Answer the following questions from the excerpt on packet routing below, marking the answers with the same letters.
(a) What does the term "and/or" include?
(b) Which figures are cited for the systems and methods for routing packets between communication nodes?
(c) What should the term "packet" be construed to mean?

**Page excerpt**
§

As used herein, the singular forms “a,” “an,” and “the” are intended to include the plural forms as well, unless the context clearly indicates otherwise. It will be further understood that the terms “comprise,” “comprises,” and/or “comprising,” when used in this specification, specify the presence of stated features, integers, steps, operations, elements, and/or components, but do not preclude the presence or addition of one or more other features, integers, steps, operations, elements, components, and/or groups thereof. The term “and/or” includes any and all combinations of one or more of the associated listed items.

Referring now to FIGS. 1-5, various systems, and methods for routing packets between communication nodes will be described. The concepts of packet routing depicted and described herein can be applied to the routing of information from one computing device to another. The term packet as used herein should be construed to mean any suitable discrete amount of digitized information. The information being routed may be in the form of a single packet or multiple packets without departing from the scope of the present disclosure. Furthermore, it should be appreciated that the features and functions of a centralized architecture may be applied or used in a distributed architecture or vice versa.

§

**Data records**

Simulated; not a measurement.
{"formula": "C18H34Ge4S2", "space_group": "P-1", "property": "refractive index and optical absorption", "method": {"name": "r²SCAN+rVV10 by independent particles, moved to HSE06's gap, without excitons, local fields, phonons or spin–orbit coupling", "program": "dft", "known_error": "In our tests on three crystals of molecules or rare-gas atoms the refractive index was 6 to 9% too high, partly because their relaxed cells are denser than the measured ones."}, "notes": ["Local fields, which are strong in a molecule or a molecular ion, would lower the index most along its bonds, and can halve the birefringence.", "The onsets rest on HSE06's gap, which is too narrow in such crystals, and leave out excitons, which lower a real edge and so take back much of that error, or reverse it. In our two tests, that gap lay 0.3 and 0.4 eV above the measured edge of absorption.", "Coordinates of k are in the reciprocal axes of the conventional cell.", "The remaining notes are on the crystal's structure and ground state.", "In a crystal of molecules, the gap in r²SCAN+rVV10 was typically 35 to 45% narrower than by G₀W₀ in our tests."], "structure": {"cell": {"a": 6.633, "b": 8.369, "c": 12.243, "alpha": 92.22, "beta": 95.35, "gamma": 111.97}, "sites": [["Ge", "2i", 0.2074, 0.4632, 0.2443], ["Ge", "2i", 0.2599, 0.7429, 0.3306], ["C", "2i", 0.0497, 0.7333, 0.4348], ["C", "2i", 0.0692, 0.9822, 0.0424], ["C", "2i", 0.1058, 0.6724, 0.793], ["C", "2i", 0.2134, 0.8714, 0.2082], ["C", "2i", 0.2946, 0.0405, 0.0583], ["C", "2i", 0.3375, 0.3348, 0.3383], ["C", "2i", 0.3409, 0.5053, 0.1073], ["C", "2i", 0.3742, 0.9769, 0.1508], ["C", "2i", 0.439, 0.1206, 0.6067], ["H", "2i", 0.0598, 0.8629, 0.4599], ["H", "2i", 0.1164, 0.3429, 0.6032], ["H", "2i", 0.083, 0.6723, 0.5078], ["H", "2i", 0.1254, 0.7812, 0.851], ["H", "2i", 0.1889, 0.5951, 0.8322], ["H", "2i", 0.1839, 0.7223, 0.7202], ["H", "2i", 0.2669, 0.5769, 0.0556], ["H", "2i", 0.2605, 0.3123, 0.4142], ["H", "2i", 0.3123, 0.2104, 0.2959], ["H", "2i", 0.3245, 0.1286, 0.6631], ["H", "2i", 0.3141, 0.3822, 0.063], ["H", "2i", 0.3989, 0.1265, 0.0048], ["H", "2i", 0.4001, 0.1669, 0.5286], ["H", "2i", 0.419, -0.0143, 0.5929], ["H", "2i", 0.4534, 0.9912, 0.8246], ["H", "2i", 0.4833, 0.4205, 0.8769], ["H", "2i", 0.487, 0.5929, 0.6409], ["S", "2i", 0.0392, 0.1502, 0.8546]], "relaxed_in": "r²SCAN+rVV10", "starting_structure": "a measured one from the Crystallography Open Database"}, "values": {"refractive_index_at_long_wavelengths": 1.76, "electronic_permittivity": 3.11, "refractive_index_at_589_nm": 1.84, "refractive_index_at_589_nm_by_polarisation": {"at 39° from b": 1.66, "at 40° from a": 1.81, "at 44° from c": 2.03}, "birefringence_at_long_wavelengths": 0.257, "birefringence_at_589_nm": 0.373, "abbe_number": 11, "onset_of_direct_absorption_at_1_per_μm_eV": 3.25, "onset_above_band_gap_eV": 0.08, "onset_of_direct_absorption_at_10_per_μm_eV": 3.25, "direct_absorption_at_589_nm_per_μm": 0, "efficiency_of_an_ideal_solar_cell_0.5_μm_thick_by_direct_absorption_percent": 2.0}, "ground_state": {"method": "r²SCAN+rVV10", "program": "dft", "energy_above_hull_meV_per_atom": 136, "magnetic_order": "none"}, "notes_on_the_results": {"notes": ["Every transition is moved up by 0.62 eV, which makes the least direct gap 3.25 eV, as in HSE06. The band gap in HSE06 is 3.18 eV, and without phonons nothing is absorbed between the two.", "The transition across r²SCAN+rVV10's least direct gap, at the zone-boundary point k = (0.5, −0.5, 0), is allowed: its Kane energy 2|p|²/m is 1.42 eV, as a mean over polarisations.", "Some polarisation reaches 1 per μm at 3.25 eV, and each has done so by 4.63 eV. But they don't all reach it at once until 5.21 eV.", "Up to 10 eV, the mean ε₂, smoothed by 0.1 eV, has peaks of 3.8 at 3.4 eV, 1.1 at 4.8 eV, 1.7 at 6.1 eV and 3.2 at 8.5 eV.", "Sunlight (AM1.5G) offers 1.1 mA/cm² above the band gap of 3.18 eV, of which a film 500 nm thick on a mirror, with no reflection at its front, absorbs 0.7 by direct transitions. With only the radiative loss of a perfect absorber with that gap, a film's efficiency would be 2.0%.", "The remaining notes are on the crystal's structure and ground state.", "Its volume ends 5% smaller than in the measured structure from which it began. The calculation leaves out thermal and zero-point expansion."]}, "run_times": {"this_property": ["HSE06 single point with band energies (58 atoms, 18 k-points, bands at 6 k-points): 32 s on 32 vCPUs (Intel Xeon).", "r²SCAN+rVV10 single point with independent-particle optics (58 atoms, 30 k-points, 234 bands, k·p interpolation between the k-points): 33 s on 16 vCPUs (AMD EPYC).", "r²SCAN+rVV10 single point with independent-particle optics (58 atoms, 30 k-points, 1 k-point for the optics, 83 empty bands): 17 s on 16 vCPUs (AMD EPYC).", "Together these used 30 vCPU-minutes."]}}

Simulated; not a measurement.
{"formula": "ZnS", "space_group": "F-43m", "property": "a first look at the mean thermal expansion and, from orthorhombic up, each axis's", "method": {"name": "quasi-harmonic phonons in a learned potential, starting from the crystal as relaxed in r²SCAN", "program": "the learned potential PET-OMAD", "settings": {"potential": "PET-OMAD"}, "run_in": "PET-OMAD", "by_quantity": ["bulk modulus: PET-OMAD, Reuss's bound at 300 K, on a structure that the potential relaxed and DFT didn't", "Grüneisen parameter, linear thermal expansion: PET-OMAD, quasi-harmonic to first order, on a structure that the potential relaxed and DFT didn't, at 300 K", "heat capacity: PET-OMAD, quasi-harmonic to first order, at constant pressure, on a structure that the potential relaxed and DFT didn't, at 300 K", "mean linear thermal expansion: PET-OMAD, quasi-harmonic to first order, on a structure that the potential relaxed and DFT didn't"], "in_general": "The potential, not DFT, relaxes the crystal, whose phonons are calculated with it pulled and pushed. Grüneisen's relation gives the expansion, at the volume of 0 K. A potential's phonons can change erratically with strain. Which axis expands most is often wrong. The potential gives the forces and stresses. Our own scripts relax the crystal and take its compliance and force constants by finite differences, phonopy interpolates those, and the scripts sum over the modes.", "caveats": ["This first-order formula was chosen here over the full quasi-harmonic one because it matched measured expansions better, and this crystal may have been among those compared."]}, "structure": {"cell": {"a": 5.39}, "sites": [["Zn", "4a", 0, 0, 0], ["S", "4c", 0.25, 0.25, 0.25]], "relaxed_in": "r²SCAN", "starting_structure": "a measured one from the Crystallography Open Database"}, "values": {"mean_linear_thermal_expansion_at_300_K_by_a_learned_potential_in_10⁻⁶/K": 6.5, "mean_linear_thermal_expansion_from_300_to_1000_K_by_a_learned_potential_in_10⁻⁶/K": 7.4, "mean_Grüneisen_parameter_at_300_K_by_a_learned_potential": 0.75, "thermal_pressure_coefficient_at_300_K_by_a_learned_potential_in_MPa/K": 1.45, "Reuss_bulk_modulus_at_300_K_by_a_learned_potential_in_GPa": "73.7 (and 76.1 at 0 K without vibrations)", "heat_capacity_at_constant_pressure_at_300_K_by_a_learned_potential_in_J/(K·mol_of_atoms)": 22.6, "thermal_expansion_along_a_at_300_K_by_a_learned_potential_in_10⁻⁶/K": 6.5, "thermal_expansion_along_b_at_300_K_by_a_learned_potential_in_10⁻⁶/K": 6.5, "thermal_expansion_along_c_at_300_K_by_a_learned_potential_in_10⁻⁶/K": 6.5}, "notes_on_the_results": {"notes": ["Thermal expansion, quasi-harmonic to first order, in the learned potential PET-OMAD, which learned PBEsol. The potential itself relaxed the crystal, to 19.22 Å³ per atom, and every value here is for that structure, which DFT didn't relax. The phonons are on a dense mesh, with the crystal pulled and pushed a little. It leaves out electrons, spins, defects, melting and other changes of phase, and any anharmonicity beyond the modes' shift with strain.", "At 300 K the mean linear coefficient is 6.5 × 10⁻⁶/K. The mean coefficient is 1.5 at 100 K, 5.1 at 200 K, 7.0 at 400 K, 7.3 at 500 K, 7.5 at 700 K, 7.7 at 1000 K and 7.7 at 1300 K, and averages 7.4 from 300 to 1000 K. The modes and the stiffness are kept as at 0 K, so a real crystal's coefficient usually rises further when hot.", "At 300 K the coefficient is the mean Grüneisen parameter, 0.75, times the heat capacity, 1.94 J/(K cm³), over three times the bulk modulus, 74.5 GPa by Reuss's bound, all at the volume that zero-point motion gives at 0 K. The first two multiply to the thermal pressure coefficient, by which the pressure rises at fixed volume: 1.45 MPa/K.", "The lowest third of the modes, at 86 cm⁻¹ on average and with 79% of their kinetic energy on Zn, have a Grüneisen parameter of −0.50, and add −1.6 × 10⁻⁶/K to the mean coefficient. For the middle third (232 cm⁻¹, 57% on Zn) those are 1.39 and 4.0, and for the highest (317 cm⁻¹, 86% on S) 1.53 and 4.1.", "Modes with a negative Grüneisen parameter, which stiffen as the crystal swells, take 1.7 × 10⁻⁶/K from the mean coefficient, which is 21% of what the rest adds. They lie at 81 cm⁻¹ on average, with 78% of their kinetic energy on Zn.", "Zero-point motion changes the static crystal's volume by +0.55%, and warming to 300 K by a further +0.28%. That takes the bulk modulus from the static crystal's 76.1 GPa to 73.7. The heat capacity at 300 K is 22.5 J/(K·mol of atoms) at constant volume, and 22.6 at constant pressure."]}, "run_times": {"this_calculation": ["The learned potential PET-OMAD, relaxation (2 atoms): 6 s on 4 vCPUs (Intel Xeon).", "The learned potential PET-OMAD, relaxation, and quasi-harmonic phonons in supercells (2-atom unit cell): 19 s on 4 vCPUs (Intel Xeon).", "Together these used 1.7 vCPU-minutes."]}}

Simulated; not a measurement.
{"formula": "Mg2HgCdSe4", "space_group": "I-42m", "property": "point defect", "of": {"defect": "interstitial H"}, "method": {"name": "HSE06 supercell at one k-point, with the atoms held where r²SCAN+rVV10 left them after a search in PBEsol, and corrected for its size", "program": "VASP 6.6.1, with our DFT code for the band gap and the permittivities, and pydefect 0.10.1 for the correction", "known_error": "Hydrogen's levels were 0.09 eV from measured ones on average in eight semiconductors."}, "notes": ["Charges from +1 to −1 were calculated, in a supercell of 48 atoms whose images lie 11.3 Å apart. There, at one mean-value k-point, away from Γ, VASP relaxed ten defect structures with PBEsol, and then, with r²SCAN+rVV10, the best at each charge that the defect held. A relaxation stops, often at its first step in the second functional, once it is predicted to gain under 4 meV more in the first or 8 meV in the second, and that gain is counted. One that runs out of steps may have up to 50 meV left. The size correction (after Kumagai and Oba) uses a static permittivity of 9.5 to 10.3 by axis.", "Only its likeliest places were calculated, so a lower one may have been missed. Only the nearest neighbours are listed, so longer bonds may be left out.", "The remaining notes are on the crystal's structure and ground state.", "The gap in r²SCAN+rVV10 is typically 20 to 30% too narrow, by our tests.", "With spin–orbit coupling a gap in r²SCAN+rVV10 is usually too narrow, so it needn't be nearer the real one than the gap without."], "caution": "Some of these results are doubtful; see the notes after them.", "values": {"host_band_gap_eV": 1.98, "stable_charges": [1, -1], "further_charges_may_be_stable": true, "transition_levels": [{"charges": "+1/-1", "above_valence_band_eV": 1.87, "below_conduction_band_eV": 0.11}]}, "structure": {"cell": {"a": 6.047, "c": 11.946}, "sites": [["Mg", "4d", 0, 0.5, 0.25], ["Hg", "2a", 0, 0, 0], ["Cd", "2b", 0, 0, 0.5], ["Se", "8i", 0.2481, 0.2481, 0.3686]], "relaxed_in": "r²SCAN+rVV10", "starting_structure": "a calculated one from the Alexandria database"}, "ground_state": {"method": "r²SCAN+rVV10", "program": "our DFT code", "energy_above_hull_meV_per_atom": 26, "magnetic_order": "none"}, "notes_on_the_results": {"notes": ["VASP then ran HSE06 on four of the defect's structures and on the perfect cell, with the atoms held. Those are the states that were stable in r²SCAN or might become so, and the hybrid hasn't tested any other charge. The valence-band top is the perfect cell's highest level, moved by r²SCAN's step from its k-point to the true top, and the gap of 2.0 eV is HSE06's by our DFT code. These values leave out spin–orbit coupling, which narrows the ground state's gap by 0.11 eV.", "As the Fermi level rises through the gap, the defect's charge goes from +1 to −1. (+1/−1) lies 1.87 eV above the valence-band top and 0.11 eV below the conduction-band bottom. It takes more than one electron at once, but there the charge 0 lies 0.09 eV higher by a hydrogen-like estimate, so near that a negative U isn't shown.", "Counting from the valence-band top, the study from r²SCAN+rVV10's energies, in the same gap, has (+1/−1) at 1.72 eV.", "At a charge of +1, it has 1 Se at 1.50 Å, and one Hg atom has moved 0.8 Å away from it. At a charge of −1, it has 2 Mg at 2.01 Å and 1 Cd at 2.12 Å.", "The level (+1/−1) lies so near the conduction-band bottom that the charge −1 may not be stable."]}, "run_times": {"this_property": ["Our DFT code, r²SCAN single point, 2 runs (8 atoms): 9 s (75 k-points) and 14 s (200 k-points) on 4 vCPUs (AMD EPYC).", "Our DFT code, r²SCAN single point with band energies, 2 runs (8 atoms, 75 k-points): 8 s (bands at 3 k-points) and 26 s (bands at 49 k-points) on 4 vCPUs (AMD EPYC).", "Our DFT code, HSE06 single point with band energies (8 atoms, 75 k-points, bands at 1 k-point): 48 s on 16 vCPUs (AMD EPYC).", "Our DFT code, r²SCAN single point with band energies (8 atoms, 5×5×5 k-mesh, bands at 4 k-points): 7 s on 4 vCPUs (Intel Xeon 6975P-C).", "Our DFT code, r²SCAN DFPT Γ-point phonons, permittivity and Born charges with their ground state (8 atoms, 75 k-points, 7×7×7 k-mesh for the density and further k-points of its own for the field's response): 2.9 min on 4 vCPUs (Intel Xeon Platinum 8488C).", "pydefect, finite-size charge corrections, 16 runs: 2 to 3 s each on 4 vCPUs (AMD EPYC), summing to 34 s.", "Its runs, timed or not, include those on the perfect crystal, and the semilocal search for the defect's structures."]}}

§

**Result of the exercise**
(a) Any and all combinations of one or more of the associated listed items.
(b) Figures 1-5.
(c) Any suitable discrete amount of digitized information.